The bigotry wasn’t just unfair, it was violent. By the early 1920s, at least 1,200 African Americans were lynched in the South—that is, killed by white mobs in a frenzy of racist vigilante justice. The National Association for the Advancement of Colored People (NAACP) lobbied Congress to pass anti-lynching legislation called the Dyer Bill, but it was defeated in the Senate in 1922, and again in 1923 and 1924.

During the Great Depression, even as President Franklin Roosevelt created millions of jobs for unemployed Americans, blacks continued to suffer discrimination in the workplace and throughout all other aspects of society. When black families took car trips throughout the South, they had to be aware of safe places to eat, sleep, and stop for gas. Since many establishments excluded them, black travelers packed food and extra gasoline in the car and, if there was room in the trunk, brought along portable toilets. They also knew to avoid certain communities after dark. These places were called sundown towns, and their residents went so far as to post billboards targeting African Americans that read, DON’T LET THE SUN GO DOWN ON YOU HERE. In other words, don’t be seen in our town after dark.

As for boxing, the sport was controlled by white promoters—they were the ones who arranged the matches and paid the boxers—and no whites wanted to see a black man become champion, whether in the South, the North, or anywhere else. Blackburn knew that Joe’s talent didn’t matter; white promoters would never give him a shot at the title. Blackburn himself had never gotten one, despite having been a top boxer in his day. Instead of earning big money, he’d fought in the back rooms of speakeasies, often paid with nothing more than a round of drinks. But when he saw the way Joe punched—when he witnessed the power in those brick-like fists—he changed his mind. This kid was worth it.

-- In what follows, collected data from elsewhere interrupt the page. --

First-principles data

(010)-oriented orthorhombic Co$_5$CuAl$_6$ surface (Cmmm), 6.1 Å thick / r2SCAN (remark: doubtful) / work function φ 4.72 eV
SrCa$_2$Al, slab cut parallel to the (110) plane, ≈8-Å-thick layer, indices in the ordered crystal's lattice basis / AM05 / work function φ 1.93 eV
(11-20)-oriented hexagonal TaNiGa surface (P-6m2), 4.1 Å thick / r2SCAN / work function φ 4.54 eV
(110)-oriented tetragonal Zr$_4$PtAg surface (P4/mmm), 9.4 Å thick / PBEsol / work function φ 3.86 eV
(11-20)-oriented hexagonal ScInAl surface (P-6m2), 7.0 Å thick / LDA / work function φ 4.36 eV
CrGe2 (Pnma), (001) surface, 16.3 Å film / LDA / work function φ 3.65 eV
(10-10)-oriented trigonal RhCo surface (P-3m1), 4.5 Å thick / SOGGA / work function φ 4.79 eV
TaMoB, slab cut parallel to the (001) plane, thickness ≈ 8 Å, indices referred to the ordered cell, Re substituted for the outermost Mo / r2SCAN / work function φ 3.99 eV
GaAlGe (F-43m), (110) surface, 11.0 Å film / r2SCAN / work function φ 4.46 eV
(110)-oriented tetragonal YHfCu$_4$ surface (P4/mmm), 9.4 Å thick / HSE06 / work function φ 3.81 eV
Cu8Si (I4/mmm), (100) surface, 3.8 Å film / PBEsol / work function φ 4.30 eV
(110)-oriented tetragonal MgScNi surface (P4/mmm), 4.5 Å thick / PBEsol / work function φ 3.57 eV
Ga4P3Sb (I-42m), (100) surface, 5.6 Å film / r2SCAN (remark: doubtful: the cells may differ in a second way, such as a distortion that only some of them made, so their differences needn't come from the stated change) / work function φ 4.99 eV
(100)-oriented tetragonal SrPdRuGe$_2$ surface (I-4m2), 4.2 Å thick / optB88-vdW / work function φ 4.04 eV
(10-11)-oriented rhombohedral AuCu$_2$Sn$_4$ surface (R-3m), 11.2 Å thick / PBEsol / work function φ 4.25 eV
(110)-oriented tetragonal Sc$_5$ZrRh$_4$ surface (P4/mmm), 9.0 Å thick / HSE06 / work function φ 3.83 eV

Bus stations in the Jim Crow South separate black and white Americans.

Cool as a Frozen Cucumber

In June 1934, Joe’s team—Roxborough, Black, and Blackburn—decided it was time for their fighter to graduate out of the amateur ranks. As a professional, Joe would finally earn some money. Roxborough and Black brought him to Chicago and rented him a room in chef Bill Bottom’s apartment.

From the start, Joe had great affection for his new trainer, Jack Blackburn. Joe nicknamed him Chappie—and followed his every command. Chappie got Joe out of bed at dawn to run six miles around Washington Park. When Joe finished, Chappie let him go back to bed and sleep until eleven, at which point Bottom would feed him a special hot breakfast of three broiled lamb chops, two soft-boiled eggs, two slices of toast, a large honeydew melon, and a cup of tea. The new regimen wrapped Joe in a solid layer of muscle. The young fighter soon grew out of his light heavyweight body and into a six-foot-two, 180-pound frame. He had become a true heavyweight.

At the gym, Chappie schooled Joe on the aspects of boxing that champions had down cold: positioning his feet, balancing his body weight, using momentum to triple his power. Chappie drilled Joe on shuffling backward and forward and on the most effective ways of blocking punches.

“There’s no easy road to the top,” he told Joe. “And for a colored fighter, it’s even tougher. You’ve got to be good—lots better than the other man … You can’t get nowhere nowadays trying to outpoint fellows in the ring. It’s mighty hard for a colored boy to win decisions. The dice is loaded against you. You gotta knock ’em out and keep knocking ’em out to get anywheres. Let your right fist be the referee.”